(Excerpted passage):
* * *

BRIEF DESCRIPTION OF THE DRAWINGS
FIG. 1 shows a schematic diagram of a drilling system;
FIG. 2 shows a diagram of one embodiment of a downhole motor;
FIG. 3A shows one example of fluid flow through a power section of a downhole
motor;
FIG. 3B shows another example of fluid flow through a power section of a
downhole motor; and
FIG. 4 shows an example of a clutch section of a downhole motor.
DETAILED DESCRIPTION
FIG. 1 shows a schematic diagram of a drilling system 110 having a downhole
assembly according to one embodiment of the present disclosure. As shown, the system
110 includes a conventional derrick 111 erected on a derrick floor 112, which supports a
rotary table 114 that is rotated by a prime mover (not shown) at a desired rotational
speed. A drill string 120 that comprises a drill pipe section 122 extends downward from
rotary table 114 into a directional borehole 126. Borehole 126 may travel in a threedimensional
path. A drill bit 150 is attached to the downhole end of drill string 120 and
disintegrates the geological formation 123 when drill bit 150 is rotated. The drill string
120 is coupled to a drawworks 130 via a kelly joint 121, swivel 128 and line 129 through
a system of pulleys (not shown). During the drilling operations, drawworks 130 is
operated to control the weight on bit 150 and the rate of penetration of drill string 120
into borehole 126. The operation of drawworks 130 is well known in the art and is thus
not described in detail herein.

* * *

According to the drilling system description, what is drawworks 130 operated to control during drilling operations?

(Recorded data):
* * *

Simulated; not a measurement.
{"formula": "Zr2NiIr", "space_group": "Pmn2_1", "property": "orbital make-up of the electronic states", "method": {"name": "r²SCAN, with Löwdin's projections of the states", "program": "our DFT code", "known_error": "In our tests on 61 crystals, our DFT code and VASP agreed within 0.05 eV on a centre and 1 point on a share nine times in ten, but another choice of orbitals often changes a share by 10 to 60% of itself, and typically moves a centre by 0.1 eV, or by 0.3 for an early metal's d and 0.7 for a metal's p."}, "notes": ["Our DFT code projects the states on free atoms' orbitals, made orthogonal by Löwdin's method, and our own script averages over energy, so counts and shares are approximate.", "A shell's centre is the mean energy of the middle 80% of its filled states, over all its element's atoms, and its marks are the means around their 10% and 90% points. Its count includes its share of the bonds, so a formally empty shell has one too.", "Energies are from the Fermi level, and states are counted down to −12 eV, or −17 for Zr 4d. A shell may have gaps between its marks, so its centre is a mean and needn't be a level. Weight in a distant band can pull a mark far out, and the centre too.", "Densities of states are of both spins, and are converged to about 5%, except beside narrow peaks and in dips. Those at the Fermi level are averaged over about 0.1 eV, so beside a steep edge they take in its tail.", "The rest of the states lies in shells that aren't named, such as most elements' outer s, or in no orbital, as between the atoms. Most metals' empty p shells aren't projected on, so their neighbours' counts and shares take in part of that weight.", "These states are calculated without spin–orbit coupling, which would split Ir 5d."], "caution": "The crystal's structure or ground state is in some doubt; see the notes after the results.", "structure": {"cell": {"a": 4.258, "b": 6.341, "c": 5.228}, "sites": [["Zr", "2a", 0, 0.0678, 0], ["Zr", "2a", 0, 0.575, 0.2248], ["Ni", "2a", 0, 0.6995, 0.7047], ["Ir", "2a", 0, 0.213, 0.5095]], "relaxed_in": "r²SCAN", "starting_structure": "a guess, made by putting other elements into another crystal's structure, and relaxing or resizing it with learned potentials"}, "values": {"filled_shells": {"Zr 4d": {"electrons_per_atom": 3.0, "centre_eV": -2.55, "lower_mark_eV": -4.6, "upper_mark_eV": -0.4}, "Ni 3d": {"electrons_per_atom": 8.8, "centre_eV": -2.02, "lower_mark_eV": -3.5, "upper_mark_eV": -1.3}, "Ir 5d": {"electrons_per_atom": 8.0, "centre_eV": -3.29, "lower_mark_eV": -4.4, "upper_mark_eV": -1.5}}, "states_at_the_fermi_level_per_eV_per_atom": 0.84, "mean_states_per_eV_per_atom_in_ranges_from_the_fermi_level": {"−1.5 to 0 eV": 0.82, "−0.3 to 0 eV": 0.71, "0 to 0.3 eV": 0.73, "0 to 1.5 eV": 0.72}, "shares_at_the_fermi_level_percent": {"Zr 4d": 63, "Ni 3d": 12, "Ir 5d": 7, "the rest": 18}, "states_at_the_fermi_level_per_eV_per_atom_of_its_element": {"Zr 4d": 1.05, "Ni 3d": 0.42, "Ir 5d": 0.24}}, "ground_state": {"method": "r²SCAN", "program": "our DFT code", "energy_above_hull_meV_per_atom": 0, "magnetic_order": "none"}, "notes_on_the_results": {"notes": ["Within 1.5 eV of the Fermi level the density of states, per eV and atom and averaged over about 0.1 eV, is highest (2.21) at the lower end of that range. Within 1.5 eV of the Fermi level it is lowest (0.55) at +1.10 eV.", "The remaining notes are on the crystal's structure and ground state.", "Learned potentials relaxed some other structures of this formula and put them higher, and DFT didn't calculate them, so one may still be lower."]}, "run_times": {"this_property": ["Our DFT code, r²SCAN single point with density of states (8 atoms, 336 k-points, 2,288-point k-mesh for the density of states): 41 s on 16 vCPUs (AMD EPYC)."]}}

* * *

(Answer for this exercise): The weight on bit 150 and the rate of penetration of drill string 120 into borehole 126.